**Instructions to follow**. According to the sermon on suffering, how many stitches did Randy Norfleet need to close his wounds?

No one wanted to identify with this condemned man, and people who he thought to be friends were nowhere to be found. So he sits as a condemned man waiting to die in the worst conditions a Roman prison could offer.

Suffering has not gone away. I have been a pastor for long enough to know that a great part of ministry is in handling times of crisis. It would be a very rare thing to go through a week without someone having a crisis. But no matter how common they are, they are never easy to deal with.


1. Suffering teaches us to depend on God

Psalm 119: 67, “Before I was afflicted I went astray, but now I obey your word.”

Psalm 119:71, “It was good for me to be afflicted so that I might learn your decrees. “

God created us to live in dependence on Him, but that is sometimes hard to do when everything is going great. Suffering brings us back to depend on God.

Marine Corps recruiter Randy Norfleet survived the Oklahoma City bombing despite losing 40 percent of his blood and needing 250 stitches to close his wounds. He never lost consciousness in the ambulance because he was too busy praying prayers of thanksgiving for his survival. When doctors said he would probably lose the sight in his right eye, Mr. Norfleet said, " Through all this I’ve been brought closer to God. I’ve become more dependent on Him and less on myself."

Suffering does the same for us. Sometimes it brings a "one day at a time-ness" to our survival. We get to the point where depend on the Lord for the next day or the next hour.


It is not hard to say God is good and to mean it when you have just gotten a big raise or have been promoted to the position that you wanted. It is not so easy, however, to really feel that God is good when everything around you seems to be crumbling to the ground. That is when your Christianity is on trial.

When you look at the book of 2 Timothy, you read the words of a true man of God. There are no regrets. There’s no poor me, only a triumphant message from a man who believed what he said that he believed.

**Data provided**.
First-principles data

We ran HSE06, of the electrons alone, at long wavelengths on monoclinic Dy2Te4O11 in C2/c, #15 and found that its n_max − n_min is 0.271 and its refr. index is 2.023.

**Answer**. 250 stitches.